**ACTION ITEM**
According to the review of Natural Elements, which tune features what may be McLaughlin's most impressive acoustic guitar solo?

**PASSAGE**
L. Shankar (violin), Zakir Hussain (tabla, percussion), T.H Vinayakram (ghatam, percussion)


Composed by John McLaughlin & L. Shankar


Recorded: Geneva, Switzerland, July 1977


Rating: 92/100 (learn more)

Though John McLaughlin never admitted it, the tunes on Natural Elements were written to appeal to a wider audience. After the mega success of the Mahavishnu Orchestra, Columbia Records was none too happy with McLaughlin's new acoustic Indo-jazz direction. The previous two Shakti records presented tunes as long as half an hour. You are not going to get radio airplay with that stuff. For this turn, McLaughlin's and L. Shankar 's tunes are far shorter. A couple of them actually have some pop riffs and catchy vocal sections. None of this would increase the band's commercial viability, however. The group amazed those who saw and heard it around the world, but those were very few because Columbia's promo machine wasn't going to support this noncommercial music.

"Face to Face" features what may be McLaughlin's most impressive acoustic guitar solo. To get there he and violinist Shankar establish a bluesy shuffle. Shankar's violin pans as it plays the melody. The music is Eastern in style, but less so than most other Shakti tunes. The percussionists are their usual brilliant selves, providing rhythm and occasionally playing beat for note in some dazzling guitar and violin runs. Then McLaughlin lets loose with a torrent of single notes that come as close to being physically impossible as possible. His seamless runs are of a distinct beauty, but seem so difficult to execute that you wonder if he really did. He really did.

**GIVEN DATA**
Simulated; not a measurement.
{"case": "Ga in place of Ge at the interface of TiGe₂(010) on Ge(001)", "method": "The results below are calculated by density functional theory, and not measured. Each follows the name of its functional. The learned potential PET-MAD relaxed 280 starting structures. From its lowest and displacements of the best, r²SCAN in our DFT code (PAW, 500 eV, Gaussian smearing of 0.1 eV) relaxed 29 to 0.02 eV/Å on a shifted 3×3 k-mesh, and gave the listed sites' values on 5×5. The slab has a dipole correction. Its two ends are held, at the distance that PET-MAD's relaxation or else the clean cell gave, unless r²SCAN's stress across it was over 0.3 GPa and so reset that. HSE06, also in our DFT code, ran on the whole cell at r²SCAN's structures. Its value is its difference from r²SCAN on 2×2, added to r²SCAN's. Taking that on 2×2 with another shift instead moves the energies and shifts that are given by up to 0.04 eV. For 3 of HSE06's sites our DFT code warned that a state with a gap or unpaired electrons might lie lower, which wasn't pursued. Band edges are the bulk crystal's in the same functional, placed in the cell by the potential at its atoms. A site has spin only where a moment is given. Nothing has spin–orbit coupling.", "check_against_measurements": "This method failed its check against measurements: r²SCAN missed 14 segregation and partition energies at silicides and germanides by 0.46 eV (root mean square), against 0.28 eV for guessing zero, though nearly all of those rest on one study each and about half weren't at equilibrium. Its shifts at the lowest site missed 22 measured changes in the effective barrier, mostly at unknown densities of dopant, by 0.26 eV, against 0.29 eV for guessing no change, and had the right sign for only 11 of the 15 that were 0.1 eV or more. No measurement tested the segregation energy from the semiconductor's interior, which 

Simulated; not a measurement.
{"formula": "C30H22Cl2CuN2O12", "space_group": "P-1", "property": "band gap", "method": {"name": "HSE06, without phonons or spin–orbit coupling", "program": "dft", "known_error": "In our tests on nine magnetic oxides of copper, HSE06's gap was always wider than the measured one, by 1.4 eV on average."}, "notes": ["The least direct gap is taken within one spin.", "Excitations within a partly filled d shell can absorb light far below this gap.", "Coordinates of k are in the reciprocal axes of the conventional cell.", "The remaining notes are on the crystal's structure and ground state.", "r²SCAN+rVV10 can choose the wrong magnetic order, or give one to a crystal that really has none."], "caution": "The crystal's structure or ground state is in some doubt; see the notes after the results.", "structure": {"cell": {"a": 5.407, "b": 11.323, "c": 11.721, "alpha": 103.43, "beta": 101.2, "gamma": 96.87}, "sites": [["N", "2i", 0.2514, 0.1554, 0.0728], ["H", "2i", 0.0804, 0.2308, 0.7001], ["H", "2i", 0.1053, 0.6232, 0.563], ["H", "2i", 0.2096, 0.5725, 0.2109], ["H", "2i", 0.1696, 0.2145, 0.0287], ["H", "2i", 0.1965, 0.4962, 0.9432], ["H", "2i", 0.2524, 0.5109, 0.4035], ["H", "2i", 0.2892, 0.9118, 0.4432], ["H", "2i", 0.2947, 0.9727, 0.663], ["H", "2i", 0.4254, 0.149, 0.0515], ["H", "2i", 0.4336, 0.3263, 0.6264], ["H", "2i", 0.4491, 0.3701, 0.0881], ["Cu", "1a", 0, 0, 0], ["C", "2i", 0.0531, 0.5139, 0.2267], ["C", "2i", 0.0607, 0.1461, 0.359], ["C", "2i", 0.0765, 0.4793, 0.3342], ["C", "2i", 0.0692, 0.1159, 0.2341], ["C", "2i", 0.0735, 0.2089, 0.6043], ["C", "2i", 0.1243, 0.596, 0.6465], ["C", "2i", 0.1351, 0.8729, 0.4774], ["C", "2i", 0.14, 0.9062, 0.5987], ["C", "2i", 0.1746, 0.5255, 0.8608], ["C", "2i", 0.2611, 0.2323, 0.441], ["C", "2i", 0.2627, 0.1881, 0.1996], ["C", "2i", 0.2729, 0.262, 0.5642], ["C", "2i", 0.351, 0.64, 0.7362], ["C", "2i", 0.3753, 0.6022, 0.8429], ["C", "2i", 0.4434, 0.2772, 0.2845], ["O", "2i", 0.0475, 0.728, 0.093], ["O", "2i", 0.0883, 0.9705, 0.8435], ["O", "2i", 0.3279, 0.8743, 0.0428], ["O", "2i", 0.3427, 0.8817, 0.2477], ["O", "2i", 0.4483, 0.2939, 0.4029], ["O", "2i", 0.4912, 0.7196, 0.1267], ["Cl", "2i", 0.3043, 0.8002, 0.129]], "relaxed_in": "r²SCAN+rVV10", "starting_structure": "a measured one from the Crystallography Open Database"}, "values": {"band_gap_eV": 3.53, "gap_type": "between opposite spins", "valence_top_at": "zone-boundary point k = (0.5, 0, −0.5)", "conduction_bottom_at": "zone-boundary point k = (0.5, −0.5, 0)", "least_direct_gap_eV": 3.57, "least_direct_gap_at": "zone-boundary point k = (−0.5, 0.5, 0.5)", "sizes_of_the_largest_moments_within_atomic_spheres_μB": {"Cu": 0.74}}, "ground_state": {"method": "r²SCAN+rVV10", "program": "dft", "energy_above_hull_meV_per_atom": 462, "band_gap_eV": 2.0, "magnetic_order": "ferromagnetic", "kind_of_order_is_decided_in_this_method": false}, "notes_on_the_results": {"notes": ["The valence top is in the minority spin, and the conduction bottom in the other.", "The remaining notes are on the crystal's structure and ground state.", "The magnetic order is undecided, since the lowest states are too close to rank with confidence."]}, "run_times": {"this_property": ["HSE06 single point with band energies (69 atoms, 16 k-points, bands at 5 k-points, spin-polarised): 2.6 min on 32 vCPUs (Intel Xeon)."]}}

**ANSWER BOX**
"Face to Face"